Many experimental and theoretical studies of the physics of gain and phase dynamics in SOAs have been conducted [4–8]. Despite ultrafast processes in the carrier recovery, full gain recovery in SOAs is ultimately limited by the slow band-filling process. Various methods have been developed to improve the switching capability of SOAs including narrow bandpass filtering, the use of a holding beam, p-doping the SOA active region, concatenating the SOA with an electro-absorption modulator (EAM), and employing two SOAs in a “push-pull” interferometer or the Turbo-Switch configuration [9–26].

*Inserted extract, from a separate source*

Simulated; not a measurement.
{"formula": "Mn2CoGa", "space_group": "Imm2", "property": "vacancy", "of": {"defect": "Ga vacancy", "ends_as": "Co on Ga's site beside a vacancy of Co", "charge": 0}, "method": {"name": "r²SCAN supercell, relaxed in a fixed cell", "program": "dft", "known_error": "In 25 pure metals the vacancy's energy was 0.3 eV from the measured one on average and up to 1.1 eV off; no alloy or metallic compound was checked, and of magnetic compounds only two oxides, whose O vacancies were 0.3 and 0.9 eV too high."}, "notes": ["Those differ slightly, which adds to the error of any difference between the runs, and can by itself fail a check.", "It is in an antiferromagnetic supercell of 64 atoms that repeats every 10.2 Å.", "In the compound the chemical potential of Ga is at most its element's, and wherever it is lower, the vacancy costs less by as much.", "The remaining notes are on the crystal's structure and ground state.", "r²SCAN puts the magnetic metals Cr, Fe and Co too low in energy beside many of their compounds, so one that has been made can seem unstable, most of all where that element is among its competing phases.", "r²SCAN can give a metal moments that are too large, or that the real one lacks, and can choose the wrong order.", "r²SCAN's large moments on Mn made several metals' volumes over 5% too large in our tests."], "caution": "The crystal's structure or ground state is in some doubt; see the notes after the results.", "values": {"formation_energy_with_its_atom_put_in_its_element_eV": 1.8, "the_same_with_no_atom_moved_eV": 2.51, "element_as": "α-Ga (space group Cmce)", "change_of_net_moment_muB": 2.5}, "structure": {"cell": {"a": 3.13, "b": 4.135, "c": 8.097}, "sites": [["Mn", "2a", 0, 0, 0], ["Mn", "2b", 0, 0.5, 0.2464], ["Co", "2a", 0, 0, 0.5007], ["Ga", "2b", 0, 0.5, 0.759]], "relaxed_in": "r²SCAN", "starting_structure": "a calculated one from the Materials Project"}, "ground_state": {"method": "r²SCAN", "program": "dft", "energy_above_hull_meV_per_atom": 40, "magnetic_order": "antiferromagnetic", "kind_of_order_is_decided_in_this_method": false}, "notes_on_the_results": {"notes": ["Relaxing moves the nearest atoms: 4 Co by between 2.43 Å inwards and 0.05 Å outwards; 8 Mn by 0.06 Å inwards on average. One Co atom moves into the empty site and leaves its own, so the defect is an antisite beside a vacancy of Co. The distances that shorten by 0.4 Å or more, to under 3.6 Å, are 1 Co–Mn from 4.05 to 2.51 Å, 2 Co–Mn from 4.28 to 2.54 Å, 1 Co–Mn from 5.12 to 2.56 Å, 1 Co–Co from 3.13 to 2.59 Å, 2 Co–Co from 4.81 to 2.99 Å and 1 Co–Ga from 5.09 to 3.13 Å.", "A learned potential (PET-OMat) gave DFT its first guess. It also pushed the atoms around this vacancy to look for other minima, and the lowest that it reached in that way led DFT to the form that counts. Such a search can miss a still lower one. Also relaxed: the same site from its first guess, 0.34 eV higher (its largest move is Mn's 0.14 Å). That comparison is only on the relaxation's coarser k-points.", "The remaining notes are on the crystal's structure and ground state.", "The crystal's relaxation began in space group F-43m with 4 atoms in the primitive cell, and didn't keep that symmetry.", "The crystal lies 40 meV per atom above another structure of this formula, one from our own calculations in space group Cmcm.", "The magnetic order is undecided, since the order that was lowest in rougher runs has no final run on this structure.", "The pattern of the opposed spins is in doubt, since the order that was lowest in rougher runs seems to lack a change of structure by which the ground state gained.", "Against the structure on which the magnetic orders were first compared, the lowest one's relaxation strains the crystal by up to 35.4% and shifts atoms by up to 0.05 Å."]}, "run_times": {"this_property": ["The learned potential PET-OMat, relaxations of a supercell with a vacancy (63 atoms, 1 defect position): 26 s on 16 vCPUs (Intel Xeon).", "r²SCAN relaxation in a fixed cell, with its SCF unconverged (63 atoms, 3×3×3 k-mesh, spin-polarised, 1 step): 58 min on 16 vCPUs (AMD EPYC).", "r²SCAN relaxation in a fixed cell (63 atoms, 3×3×3 k-mesh, spin-polarised, 14 steps): 2.5 h on 32 vCPUs (AMD EPYC).", "r²SCAN relaxation in a fixed cell, 2 runs (3×3×3 k-mesh, spin-polarised, 4 steps): 2.8 min (64 atoms) and 4.3 min (63 atoms) on 16 vCPUs (AMD EPYC).", "r²SCAN single point, 2 runs (8 atoms, spin-polarised): 36 s (216 k-points) and 2.8 min (1,536 k-points) on 4 vCPUs (Intel Xeon).", "r²SCAN single point (63 atoms, 192 k-points, spin-polarised): 9.6 min on 16 vCPUs (AMD EPYC).", "r²SCAN single point, with its SCF unconverged (63 atoms, 3×3×3 k-mesh, spin-polarised): 35 min on 16 vCPUs (AMD EPYC).", "r²SCAN single point (63 atoms, 3×3×3 k-mesh, spin-polarised): 22 min on 32 vCPUs (Intel Xeon).", "Together these used 121 vCPU-hours.", "Its runs, timed or not, include those on the perfect crystal, but not any shared ones behind its element's energy."]}}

An SOA and an EAM have opposing modulation characteristics so the slow tail in the SOA gain recovery can, in principle, be compensated by a concatenated SOA-EAM when operated in either co-propagating or counter-propagating mode [20,21]. Wavelength conversion, waveform distortion compensation, 2R regeneration and spectral shaping based on the concatenated SOA-EAM system have been demonstrated [21–25].
In this paper, we present a modification of the original Turbo-Switch design. The Turbo-Switch consists of two SOAs in series separated by a wide bandpass filter . When a continuous wave (CW) probe and pump pulses are injected into the first SOA, cross-gain modulation (XGM) between the pump and probe occurs. The filter blocks the pump from entering the second SOA, but the modulated probe enters the second SOA and undergoes self-gain modulation (SGM). This leads to elimination of the slow tail in the gain recovery of the first SOA and creates an overshoot in the amplitude recovery . Here, we replace the tunable bandpass filter with an EAM to prevent the transmission of pump pulses to the second SOA, allowing for the possibility of integration of the concatenated SOA-EAM-SOA (CSES) on a single chip. Devices consisting of SOAs integrated with EAMs have already been fabricated and employed in optical access networks [27,28] and 2R regeneration [22,24].
We investigated cross-amplitude modulation in the CSES configuration operated in co-propagating mode. Pump-probe measurements using a 3ps pump and a CW probe on the CSES revealed amplitude recovery that was highly dependent on the CW probe wavelength, on the current biases of the SOAs and on the EAM reverse bias voltage. When these parameters were optimized, very fast amplitude recovery (within 10ps) without a significant overshoot could be achieved. This remarkably fast amplitude response could potentially be exploited for use in high-speed (≥100Gb.s−1) optical signal processing operations.
The layout of this paper is as follows: Section 2 provides details of the experimental techniques used and the experimental data from these experiments is described in Section 3. Section 4 contains a description of the phenomenological impulse response model which accounts for the behavior of the CSES. The principal findings of this work are summarized in Section 5.
2. Experimental details
In order to measure the amplitude response of individual components of the CSES as well as the entire CSES, the pump-probe experiment shown schematically in Fig. 1 was used.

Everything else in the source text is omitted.